01.05.2011

Sorry as a Modus Vivendi

Childhood diaries contain pages of exciting adventures and happy memories. Later on, as teenagers we divide our experience into weeks or months and, when we are adults, everything reduces to good or bad periods of time. I call mine “stages” and the best part about the bad ones is that they eventually come to an end. Actually, it’s a good thing the good ones are temporary as well because with no suffering or disappointment, there is no genuine appreciation of happiness.

A stage in my life is like a reality show episode in which a certain character gets into the spotlight to have their lives scrutinized and criticized and scorned. Even though I fully deny the “right” to judge others, I seem to have become my “favourite” subject to judge lately.

What bothers me is that I used to have no regrets. Now I feel so sorry for making some of my decisions and even though I know that the past cannot be changed and choices cannot be taken back, I just don’t know how to come to terms with myself. I’ve heard that we are supposed to forgive ourselves and in theory second chances seem like the right thing to do…but when it comes to my own life I don’t find what it takes to provide enough understanding or clemency.

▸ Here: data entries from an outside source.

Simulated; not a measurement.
{"formula": "BiZnF5", "space_group": "C2/c", "property": "electric field gradients and quadrupole couplings", "method": {"name": "r²SCAN", "program": "dft", "known_error": "In our tests on 74 crystals, 83 quadrupole couplings of various elements lay typically 10% from the measured ones, and within 25% four times in five, though small ones can be far off."}, "notes": ["The gradients are for atoms at rest. Vzz is the tensor's principal value of largest size. A coupling is the size of eQVzz/h, for the isotope's tabulated quadrupole moment Q (Stone, IAEA, INDC(NDS)-0833, 2021, and for Bi arXiv:2503.19488). A site's number counts its element's sites in the structure's order. The gradients are calculated with harder PAW data than usual, which can change the gradients at elements other than Bi by about a tenth.", "Spin–orbit coupling is left out, which can move the gradients at and beside Bi. In our tests it moved some heavy elements' by next to nothing, and Bi's in Bi₂Se₃ by over half.", "The remaining notes are on the crystal's structure and ground state.", "Without spin–orbit coupling, the gap in r²SCAN of a compound of Pb, Bi or Po can be far wider than the real one, as it is in PbTe and Bi₂Te₃.", "With spin–orbit coupling a gap in r²SCAN is usually too narrow, so it needn't be nearer the real one than the gap without."], "caution": "The crystal's structure or ground state is in some doubt; see the notes after the results.", "structure": {"cell": {"a": 9.201, "b": 6.627, "c": 8.489, "beta": 118.13}, "sites": [["Bi", "4a", 0, 0, 0], ["Zn", "4e", 0, 0.5147, 0.25], ["F", "4e", 0, 0.8557, 0.25], ["F", "8f", 0.0385, 0.3179, 0.4396], ["F", "8f", 0.2302, 0.4361, 0.8365]], "relaxed_in": "r²SCAN", "starting_structure": "a calculated one from the Alexandria database"}, "values": {"sites": {"Bi": {"Vzz_1e21_V_per_m2": 18.2, "asymmetry": 0.49, "Vzz_axis": "towards a neighbouring F", "isotope": "209Bi", "quadrupole_coupling_size_MHz": 186, "highest_NQR_line_MHz": 30.4}, "Zn": {"Vzz_1e21_V_per_m2": -7.07, "asymmetry": 0.2, "isotope": "67Zn", "quadrupole_coupling_size_MHz": 20.9, "highest_NQR_line_MHz": 6.21}, "F1": {"Vzz_1e21_V_per_m2": -7.46, "asymmetry": 0.43}, "F2": {"Vzz_1e21_V_per_m2": 8.93, "asymmetry": 0.31}, "F3": {"Vzz_1e21_V_per_m2": 10.9, "asymmetry": 0.08}}}, "ground_state": {"method": "r²SCAN", "program": "dft", "energy_above_hull_meV_per_atom": 137, "magnetic_order": "none"}, "notes_on_the_results": {"notes": ["By Löwdin's projections, Bi's p orbital along the axis of Vzz holds 0.39 electrons, and the two across it 0.40 each on average. These counts move charge from anions to cations, so they compare only between sites with like neighbours, and to about 0.03 electron. In our tests an imbalance of under 0.2 electron followed the gradient poorly.", "The remaining notes are on the crystal's structure and ground state.", "The crystal's relaxation moved far from the starting structure.", "Another structure of this formula, one from the Materials Project in space group C2/c too but with its atoms arranged differently, lies 76 meV per atom below the crystal."]}, "run_times": {"this_property": ["r²SCAN single point with electric field gradients (14 atoms, 189 k-points, 800 eV cutoff): 16 s on 16 vCPUs (Intel Xeon).", "r²SCAN single point (14 atoms, 189 k-points): 10 s on 16 vCPUs (Intel Xeon).", "Together these used 6.9 vCPU-minutes."]}}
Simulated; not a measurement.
{"formula": "CeCo2Al8", "space_group": "Pbam", "property": "plasma frequency and Fermi velocity", "method": {"name": "r²SCAN", "program": "The DFT code and BoltzTraP2 26.3.1", "known_error": "In our tests on 28 metals, its plasma frequencies missed the measured ones by 13% in the median and were mostly too high, most of all in the magnets Fe and FeSn, at 1.7 and 2.6 times the measured."}, "notes": ["BoltzTraP2 interpolated the bands from 1344 irreducible k-points. The sums over the Fermi surface are at 300 K, without spin–orbit coupling. The plasma frequency is Drude's, unscreened. All electrons are taken to have one mean free path λ, which isn't calculated. Correlations that make electrons heavier are left out.", "These are the figures of the magnetic order that is given, and can change much with that order.", "Where Ce's 4f states lie at the Fermi level, their correlation can make the real velocity and plasma frequency far lower.", "The remaining notes are on the crystal's structure and ground state.", "r²SCAN leaves the 4f electron of trivalent Ce at the Fermi level, which can make an insulator a metal. A partly filled 4f shell has several states in r²SCAN, and a calculation can end in one that is up to 0.1 eV per atom above the lowest.", "r²SCAN can give a metal moments that are too large, or that the real one lacks, and can choose the wrong order."], "caution": "The crystal's structure or ground state is in some doubt; see the notes after the results.", "values": {"plasma_frequency_eV": 1.51, "rms_fermi_velocity_1e5_m_per_s": 1.86, "resistivity_times_mean_free_path_1e-16_ohm_m2": 43.9, "lowest_plasma_frequency_eV": 1.19, "highest_plasma_frequency_eV": 1.86, "resistivity_times_mean_free_path_along_best_axis_1e-16_ohm_m2": 31.9, "resistivity_times_mean_free_path_along_worst_axis_1e-16_ohm_m2": 63.1}, "structure": {"cell": {"a": 12.369, "b": 14.273, "c": 3.985}, "sites": [["Ce", "4g", 0.1592, 0.1814, 0], ["Co", "4g", 0.0347, 0.5947, 0], ["Co", "4g", 0.1512, 0.9033, 0], ["Al", "2a", 0, 0, 0], ["Al", "2d", 0, 0.5, 0.5], ["Al", "4g", 0.0955, 0.7473, 0], ["Al", "4g", 0.1595, 0.4559, 0], ["Al", "4h", 0.0257, 0.8683, 0.5], ["Al", "4h", 0.0474, 0.3212, 0.5], ["Al", "4h", 0.1587, 0.6207, 0.5], ["Al", "4h", 0.1688, 0.0079, 0.5], ["Al", "4h", 0.2354, 0.8278, 0.5]], "relaxed_in": "r²SCAN", "starting_structure": "a measured one from the Crystallography Open Database"}, "ground_state": {"method": "r²SCAN", "program": "dft", "energy_above_hull_meV_per_atom": 0, "magnetic_order": "antiferromagnetic", "kind_of_order_is_decided_in_this_method": false}, "notes_on_the_results": {"notes": ["The plasma frequency is 1.86 eV along c, 1.41 along b and 1.19 along a, with a root mean square of 1.51. On their own k-mesh, these sums have 0.40 states per eV and atom at the Fermi level.", "The resistivity times λ is 31.9 × 10⁻¹⁶ Ω m² along c, 47.4 along b and 63.1 along a, with a harmonic mean of 43.9.", "The remaining notes are on the crystal's structure and ground state.", "The magnetic order is undecided, since the states that were compared may fill their orbitals differently."]}, "run_times": {"this_property": ["r²SCAN single point with band energies, 33 runs (88 atoms, 72 k-points, spin-polarised): from 2.5 min (bands at 18 k-points) to 10 min (bands at 150 k-points) on 16 vCPUs (AMD EPYC), summing to 4.0 h.", "BoltzTraP2, band interpolation and Boltzmann transport, 6 runs (88 atoms): from 3 s (48 bands, 18 irreducible k-points) to 21 s (52 bands, 1,344 irreducible k-points) on 4 vCPUs (Intel Xeon), summing to 44 s.", "Together these used 64 vCPU-hours."]}}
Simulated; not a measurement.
{"formula": "HfMnPt2", "space_group": "P4/mmm", "property": "orbital make-up of the electronic states", "method": {"name": "r²SCAN, with Löwdin's projections of the states", "program": "our DFT code", "known_error": "In our tests on 61 crystals, our DFT code and VASP agreed within 0.05 eV on a centre and 1 point on a share nine times in ten, but another choice of orbitals often changes a share by 10 to 60% of itself, and typically moves a centre by 0.1 eV, or by 0.3 for an early metal's d and 0.7 for a metal's p."}, "notes": ["Our DFT code projects the states on free atoms' orbitals, made orthogonal by Löwdin's method, and our own script averages over energy, so counts and shares are approximate.", "A shell's centre is the mean energy of the middle 80% of its filled states, over all its element's atoms, and its marks are the means around their 10% and 90% points. Its count includes its share of the bonds, so a formally empty shell has one too.", "Energies are from the Fermi level, and states are counted down to −12 eV, or −17 for Hf 5d. A shell may have gaps between its marks, so its centre is a mean and needn't be a level. Weight in a distant band can pull a mark far out, and the centre too.", "Densities of states are of both spins, and are converged to about 5%, except beside narrow peaks and in dips. Those at the Fermi level are averaged over about 0.1 eV, so beside a steep edge they take in its tail.", "The rest of the states lies in shells that aren't named, such as most elements' outer s, or in no orbital, as between the atoms. Most metals' empty p shells aren't projected on, so their neighbours' counts and shares take in part of that weight.", "These states are calculated without spin–orbit coupling, which would split Hf 5d and Pt 5d.", "The remaining notes are on the crystal's structure and ground state.", "r²SCAN can give a metal moments that are too large, or that the real one lacks, and can choose the wrong order."], "values": {"filled_shells": {"Hf 5d": {"electrons_per_atom": 3.0, "centre_eV": -3.76, "lower_mark_eV": -6.2, "upper_mark_eV": -0.7}, "Mn 3d": {"electrons_per_atom": 5.5, "centre_eV": -3.32, "lower_mark_eV": -5.4, "upper_mark_eV": -1.6}, "Pt 5d": {"electrons_per_atom": 9.0, "centre_eV": -4.14, "lower_mark_eV": -5.8, "upper_mark_eV": -2.2}}, "states_at_the_fermi_level_per_eV_per_atom": 0.44, "mean_states_per_eV_per_atom_in_ranges_from_the_fermi_level": {"−1.5 to 0 eV": 0.36, "−0.3 to 0 eV": 0.4, "0 to 0.3 eV": 0.5, "0 to 1.5 eV": 0.8}, "shares_at_the_fermi_level_percent": {"Hf 5d": 32, "Mn 3d": 24, "Pt 5d": 19, "the rest": 26}, "states_at_the_fermi_level_per_eV_per_atom_of_its_element": {"Hf 5d": 0.56, "Mn 3d": 0.41, "Pt 5d": 0.16}}, "structure": {"cell": {"a": 3.401, "c": 5.732}, "sites": [["Hf", "1a", 0, 0, 0], ["Mn", "1b", 0, 0, 0.5], ["Pt", "2h", 0.5, 0.5, 0.2561]], "relaxed_in": "r²SCAN", "starting_structure": "a calculated one from the Alexandria database"}, "ground_state": {"method": "r²SCAN", "program": "our DFT code", "energy_above_hull_meV_per_atom": 67, "magnetic_order": "ferromagnetic"}, "notes_on_the_results": {"notes": ["Within 1.5 eV of the Fermi level the density of states, per eV and atom and averaged over about 0.1 eV, is highest (0.98) at +1.20 eV. Within 1.5 eV of the Fermi level it is lowest (0.29) at −1.25 eV."]}, "run_times": {"this_property": ["Our DFT code, r²SCAN single point with density of states (4 atoms, 600 k-points, 4,332-point k-mesh for the density of states, spin-polarised): 1.8 min on 4 vCPUs (Intel Xeon).", "Our DFT code, r²SCAN single point with density of states (4 atoms, 2,560 k-points, 4,332-point k-mesh for the density of states, spin-polarised): 50 s on 16 vCPUs (Intel Xeon).", "Together these used 21 vCPU-minutes."]}}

Normally, I would say that empathy is my strongest, most defining feature. I simply recognize and share people’s feelings and - too often- I make poor judgments based on this “ability”. I often care about the others’ feelings so much, I would rather see myself hurt than them.

To be perfectly honest, my irrational concern for the welfare and happiness of others has often been the source of my behavior which was so detrimental to me. Now here I am, almost unable to go forward because of my heavy load which seems to get only heavier in time. However, I cannot say that I didn’t learn anything from my mistakes. And, it is also true that they have made me a stronger, even a better, more understanding person. Now I find no difficulty in choosing right over wrong. I just wish I hadn’t had to get my wisdom at the price of so much remorse.